Just to let you know I’m not ignoring you: it’s nearly noon here, and I have
to leave for an appointment that will probably keep me out all day. I may
have time to reply to this tonight, or more likely tomorrow, unless other
crises in my life (of which I have one) get in the way.
joe


From: xxxxx@lists.osr.com
[mailto:xxxxx@lists.osr.com] On Behalf Of ???
Sent: Tuesday, July 12, 2011 11:16 AM
To: Windows System Software Devs Interest List
Subject: Re: [ntdev] 0xc0000005 (Access Violation) in MmProbeAndLockPages

Thank you for your reply Mr.

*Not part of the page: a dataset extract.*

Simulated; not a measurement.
{"reaction": "AlH2(iPr) → AlH3 + propene", "what": "β-Hydride elimination from iPr in dihydrido(isopropyl)aluminium, in the gas", "ligands": {"iPr": "isopropyl"}, "about": "Each species is calculated as one uncharged molecule in vacuum, in its lowest form found, whatever its form in a real solid, liquid or vapour. Molecules are chosen to fill series, and some have never been made.", "series": ["β-Hydride elimination from iPr in MH2(iPr), in the gas", "β-Hydride elimination from X in AlH2X, in the gas", "β-Hydride elimination from iPr in Al(iPr)Z2, in the gas"], "method": {"program": "The DFT code, in Gaussian basis sets, with all electrons and scalar relativity (X2C).", "structures": "Shapes, conformers and spins were searched with the learned potential OrbMol-v2. The lowest few of each spin were then relaxed in PBE0-D3(BJ), which also gave the harmonic vibrations. That used x2c-TZVPPall on C and H, and the energies' basis on other atoms.", "energies": "Single points on those structures, each with a search for lower electronic states, in x2c-TZVPPall (quadruple zeta from K on) with added diffuse functions, and with no counterpoise correction. Open shells are unrestricted, and so is a singlet where that lowers it. Each species has the spin that is lowest in ωB97M-V, which is the main method. ωB97M(2) is a double hybrid.", "CCSD(T)": "On restricted Hartree–Fock orbitals, in x2c-TZVPPall, plus MP2's change on going to x2c-QZVPPall with added diffuse functions. Hf to Hg instead have cc-pwCVTZ-PP and cc-pwCVQZ-PP, with core potentials. The valence is correlated, with any shells just under it, and the rest is frozen. It isn't extrapolated to a complete basis.", "thermal_terms": "An ideal gas at 1 bar, of rigid rotors with PBE0-D3(BJ)'s unscaled harmonic vibrations. The entropy of modes under about 100 cm⁻¹ is damped by Grimme's formula. Only one conformer counts, so entropies and free energies of floppy molecules are rough. All the methods share these terms, and the spin–orbit shift.", "charges_and_bond_orders": "Intrinsic charges and spin populations come from the DFT code's own form of intrinsic atomic orbitals, and bond orders are Wiberg–Mayer indices in similar orbitals.", "spin_orbit_coupling": "Only degenerate radicals' first-order lowering is counted, from their PBE0 orbitals, or for a free atom from the DFT code's built-in PBE atom."}, "check_against_measurements": "This kind of step is unchecked, as the check had no such case. On 16 measured enthalpies of reductive elimination (of H2, CH4, SiH4 or a halogen, mostly from groups 13 and 14), ωB97M-V is off by a mean of 11 kJ/mol (3.7%), and passes the marks that were set beforehand.", "check_of_the_search": "Of 139 random reactions that were searched again, with 2.5 times the effort and other random starts, 0 of 263 species and 2 of 32 saddles came out over 4 kJ/mol lower. The largest fall in a barrier was 41 kJ/mol (13%). The reaction enthalpies moved by a mean of 0.1 kJ/mol (0.04%). That leaves out 1 whose repeat hadn't ended.", "products_less_reactants": {"enthalpy_at_298_K_kJ_per_mol": {"ωB97M-V": 99.2, "PBE0-D3(BJ)": 110.7, "r²SCAN-D4": 102.7, "ωB97M(2)": 98.7, "CCSD(T)": 94.3}, "agreement": "The 5 values agree on its sign. They span 16 kJ/mol, or 17% of ωB97M-V's.", "its_parts_kJ_per_mol": {"ωB97M-V electronic energy": 115.5, "spin–orbit shift": 0.0, "PBE0-D3(BJ) zero-point energy": -18.8, "heating to 298 K": 2.5}, "PBE0-D3(BJ)_entropy_at_298_K_J_per_mol_K": 136, "ωB97M-V_Gibbs_energy_at_1_bar_kJ_per_mol": {"298 K": 59, "500 K": 30, "700 K": 2}, "D3(BJ)_dispersion's_part_of_PBE0's_value_kJ_per_mol": 7.9}, "barrier": {"path": "One step, in the reactant's spin, in which a hydrogen moves from the ligand's β carbon to the centre, through a four-membered ring. No other mechanism was searched, and one may be faster.", "search": "It's the lowest found in 16 tries with the learned potential OrbMol-v2, refined in PBE0-D3(BJ). Only the potential's own saddle, which lies close by, was followed downhill to both sides.", "check_against_measurements": "A check on 9 measured activation energies (of β-hydride elimination from alkyls of B, Al and Ga, and of the decay of SiH4, Si2H6 and GeH4) missed its marks, as only 5 gave a saddle in PBE0. With ωB97M-V added for such saddles, 9 of the same cases give one, and ωB97M-V is off by a mean of 10 kJ/mol (6.3%), and most on Si2H6, whose saddle lies under its products. Its changes between like molecules are 83% off, and too few are clear for a verdict.", "from_the_separate_reactants_to_the_saddle_without_tunnelling": {"enthalpy_at_298_K_kJ_per_mol": {"ωB97M-V": 114.2, "PBE0-D3(BJ)": 104.7, "r²SCAN-D4": 92.6, "ωB97M(2)": 119.6, "CCSD(T)": 117.5}, "agreement": "The 5 values agree on its sign. They span 27 kJ/mol, or 24% of ωB97M-V's.", "its_parts_kJ_per_mol": {"ωB97M-V electronic energy": 125.9, "spin–orbit shift": 0.0, "PBE0-D3(BJ) zero-point energy": -9.0, "heating to 298 K": -2.7}, "PBE0-D3(BJ)_entropy_at_298_K_J_per_mol_K": -15, "ωB97M-V_Gibbs_energy_at_1_bar_kJ_per_mol": {"298 K": 119, "500 K": 121, "700 K": 123}, "D3(BJ)_dispersion's_part_of_PBE0's_value_kJ_per_mol": -0.7}, "saddle_in_PBE0-D3(BJ)": {"imaginary_wavenumber_cm⁻¹": 770, "breaking": [{"bond": "C–H", "length_Å": 1.704, "order": 0.3}, {"bond": "Al–C", "length_Å": 2.139, "order": 0.46}], "forming": [{"bond": "Al–H", "length_Å": 1.668, "order": 0.55}], "moving_hydrogen's_intrinsic_charge_e": -0.13, "centre's_intrinsic_charge_e": 0.61, "atoms_Å": "Al 0.000 0.000 0.000; H -1.302 -0.159 -0.882; H 1.472 -0.508 -0.276; C -0.278 0.815 2.073; C -0.558 -0.553 1.989; C -1.970 -1.073 2.073; H 0.067 1.562 0.581; H -1.086 1.529 2.186; H 0.684 1.157 2.436; H 0.239 -1.226 2.291; H -2.676 -0.374 1.619; H -2.272 -1.221 3.115; H -2.086 -2.027 1.558"}}, "rates": {"method": "Transition-state theory for this one path, with no tunnelling or recrossing. It's capped where the step or its reverse would outrun the collisions of hard spheres 5 Å across. It's the forward rate alone, in the high-pressure limit, so a small molecule at a reactor's pressure can be far slower, and a surface far faster. The rates aren't checked against measurements, and an error of 10 kJ/mol changes one 8-fold at 300 °C. The methods share their entropies, whose error can be tenfold too, and isn't in the spread.", "200 °C": {"log10_of_the_rate_per_s": {"ωB97M-V": -0.3, "PBE0-D3(BJ)": 0.7, "r²SCAN-D4": 2.1, "ωB97M(2)": -0.9, "CCSD(T)": -0.7}, "spread_across_methods_in_powers_of_ten": 3.0, "in_ωB97M-V": {"set_by": "the saddle", "ΔH_kJ_per_mol": 113, "log10_of_the_prefactor_of_exp(−ΔH/RT)_per_s": 12.2}}, "300 °C": {"log10_of_the_rate_per_s": {"ωB97M-V": 2.0, "PBE0-D3(BJ)": 2.8, "r²SCAN-D4": 3.9, "ωB97M(2)": 1.5, "CCSD(T)": 1.7}, "spread_across_methods_in_powers_of_ten": 2.5, "in_ωB97M-V": {"set_by": "the saddle", "ΔH_kJ_per_mol": 113, "log10_of_the_prefactor_of_exp(−ΔH/RT)_per_s": 12.3}}, "400 °C": {"log10_of_the_rate_per_s": {"ωB97M-V": 3.6, "PBE0-D3(BJ)": 4.3, "r²SCAN-D4": 5.3, "ωB97M(2)": 3.2, "CCSD(T)": 3.3}, "spread_across_methods_in_powers_of_ten": 2.1, "in_ωB97M-V": {"set_by": "the saddle", "ΔH_kJ_per_mol": 113, "log10_of_the_prefactor_of_exp(−ΔH/RT)_per_s": 12.4}}}, "species": [{"species": "AlH2(iPr)", "name": "dihydrido(isopropyl)aluminium", "formula": "C3H9Al", "spin": "singlet", "starts_relaxed": {"by the learned potential": 24, "by DFT, until clearly higher": 2}, "in_PBE0-D3(BJ)": {"bonds_to_the_centre": [{"ligand": "H", "count": 2, "distances_Å": {"Al–H": 1.591}, "bond_order": 0.92, "relaxed_force_constant_N_per_m": 205, "ligand's_intrinsic_charge_e": -0.23}, {"ligand": "iPr", "count": 1, "distances_Å": {"Al–C": 1.967}, "bond_order": 0.82, "relaxed_force_constant_N_per_m": 213, "ligand's_intrinsic_charge_e": -0.36}], "angles_degrees": {"C–Al–H": [120], "H–Al–H": [119]}, "centre's_charge_e": {"intrinsic": 0.82, "Bader": 2.23}, "dipole_moment_D": 0.72, "highest_filled_level_eV": -7.17, "orbital_gap_eV": 5.76, "zero_point_energy_kJ_per_mol": 276.3, "entropy_at_298_K_J_per_mol_K": 336, "strongest_harmonic_infrared_bands_[cm⁻¹,km/mol]": [[512, 74], [615, 160], [784, 302], [1895, 441], [3017, 94]], "atoms_Å": "Al 0.000 0.000 0.000; H -0.735 -1.029 -0.966; H 1.218 0.859 -0.556; C -0.223 1.527 2.490; C -0.562 0.169 1.878; C -2.028 -0.197 2.104; H -0.806 2.330 2.029; H -0.449 1.549 3.562; H 0.831 1.786 2.370; H 0.050 -0.588 2.397; H -2.698 0.522 1.624; H -2.279 -0.199 3.171; H -2.276 -1.183 1.705"}}, {"species": "AlH3", "name": "aluminium trihydride", "formula": "H3Al", "spin": "singlet", "starts_relaxed": {"by the learned potential": 16, "by DFT, until clearly higher": 3}, "in_PBE0-D3(BJ)": {"bonds_to_the_centre": [{"ligand": "H", "count": 3, "distances_Å": {"Al–H": 1.584}, "bond_order": 0.93, "relaxed_force_constant_N_per_m": 212, "ligand's_intrinsic_charge_e": -0.23}], "angles_degrees": {"H–Al–H": [120]}, "centre's_charge_e": {"intrinsic": 0.7, "Bader": 2.22}, "dipole_moment_D": 0.0, "highest_filled_level_eV": -8.57, "orbital_gap_eV": 6.8, "zero_point_energy_kJ_per_mol": 48.1, "entropy_at_298_K_J_per_mol_K": 208, "strongest_harmonic_infrared_bands_[cm⁻¹,km/mol]": [[702, 324], [785, 414], [1927, 516]], "atoms_Å": "Al 0.000 0.000 0.000; H 0.311 0.949 -1.230; H 1.128 -0.303 1.071; H -1.438 -0.645 0.160"}}, {"species": "propene", "name": "propene", "formula": "C3H6", "smiles": "C=CC", "spin": "singlet"}], "run_times": ["search over shapes, conformers and spins, with the learned potential OrbMol-v2, 3 runs (4 to 13 atoms): 11 to 43 s each on 4 vCPUs (AMD EPYC, Intel Xeon).", "PBE0-D3(BJ) relaxations and vibrations, in the DFT code, 3 runs (4 to 13 atoms): 12 to 109 s each on 4 vCPUs (AMD EPYC).", "single points in four functionals, with PBE0's charges and bond orders, in the DFT code, 4 runs (4 to 13 atoms): 12 to 101 s each on 4 vCPUs (AMD EPYC).", "CCSD(T) in a triple-zeta basis, and MP2 in a quadruple-zeta one, in the DFT code, 2 runs (13 atoms): 23 to 26 s each on 16 vCPUs (AMD EPYC).", "CCSD(T) in a triple-zeta basis, and MP2 in a quadruple-zeta one, in the DFT code (4 atoms): 5 s on 4 vCPUs (AMD EPYC).", "CCSD(T) in a triple-zeta basis, and MP2 in a quadruple-zeta one, in the DFT code (9 atoms): 7 s on 8 vCPUs (AMD EPYC).", "search for the saddle point, with the learned potential OrbMol-v2 (13 atoms): 146 s on 4 vCPUs (AMD EPYC).", "PBE0-D3(BJ) saddle search and vibrations, in the DFT code (13 atoms): 72 s on 4 vCPUs (AMD EPYC)."]}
9.111, "VASP_eV": {"Si and Hg at 400 eV": 9.348, "Si_sv_GW and Hg_sv_GW at 900 eV": 9.279}, "error_in_%": {"Si and Hg at 400 eV": 2.6, "Si_sv_GW and Hg_sv_GW at 900 eV": 1.8}}, {"distance_Å": 1.8, "all_electrons_eV": 3.098, "VASP_eV": {"Si and Hg at 400 eV": 3.293, "Si_sv_GW and Hg_sv_GW at 900 eV": 3.151}, "error_in_%": {"Si and Hg at 400 eV": 6.3, "Si_sv_GW and Hg_sv_GW at 900 eV": 1.7}}, {"distance_Å": 2.0, "all_electrons_eV": 0.523, "VASP_eV": {"Si and Hg at 400 eV": 0.622, "Si_sv_GW and Hg_sv_GW at 900 eV": 0.551}}, {"distance_Å": 2.2, "all_electrons_eV": -0.466, "VASP_eV": {"Si and Hg at 400 eV": -0.412, "Si_sv_GW and Hg_sv_GW at 900 eV": -0.446}}]}, "run_times": ["a free atom's levels in PySCF, in r²SCAN and then Hartree–Fock, to choose its frozen core, 2 runs (1 atoms): 2 to 8 s each on 16 vCPUs (AMD EPYC).", "all-electron runs of a free atom in PySCF: a search of its configurations in r²SCAN, and then LDA, PBE0, ωB97M-V, Hartree–Fock, MP2 and CCSD(T), 2 runs (1 atoms): 9 to 48 s each on 16 vCPUs (AMD EPYC, Intel Xeon).", "all-electron runs of the pair at each distance in PySCF: a search of its configurations in r²SCAN, and then LDA, PBE0, ωB97M-V, Hartree–Fock, MP2 and CCSD(T) (2 atoms): 1,425 s on 32 vCPUs (Intel Xeon).", "a search of the pair's configurations, in all-electron Hartree–Fock in PySCF (2 atoms): 1,960 s on 16 vCPUs (AMD EPYC).", "all-electron r²SCAN single points without spin in PySCF, of the pair and its atoms (2 atoms): 167 s on 16 vCPUs (AMD EPYC)."]}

Joseph
I could get some hints that I can execute it because of your reply.
(Trying to explain user buffer with Scatter Gather DMA using PartialMdl?)

First of all, Let me explain about my situation.

I designed PCI Express I/F Card Interface card 3 years ago with FPGA .
And this board doesn’t have any memory (so that I’m facing this problem.)

I also wrote WDM driver and I transfered data with common buffer DMA mode.
(because target system had huge memory)
In that system I initialized DMA Buffers in StartDevice of PNP routine
(using AllocateCommonBuffer)
(In my poor memory, that was 2 buffers of 1MBytes(Transfer Data Buffer) and
1 buffer for 4kBytes(command I/F))
I also can achieve Physical Memory Address & Virtual Address so that I can
copy between FPGA & driver.

At that time I copied in my dispatch routine from Common buffer to user
memory
(IoAllocateMdl-> MmProbeAndLockPages-> MmGetSystemAddressForMdlSafe->
memcpy)
I thought That I could use this method can be used in System Thread also
because I used it in Dispatch Routine before.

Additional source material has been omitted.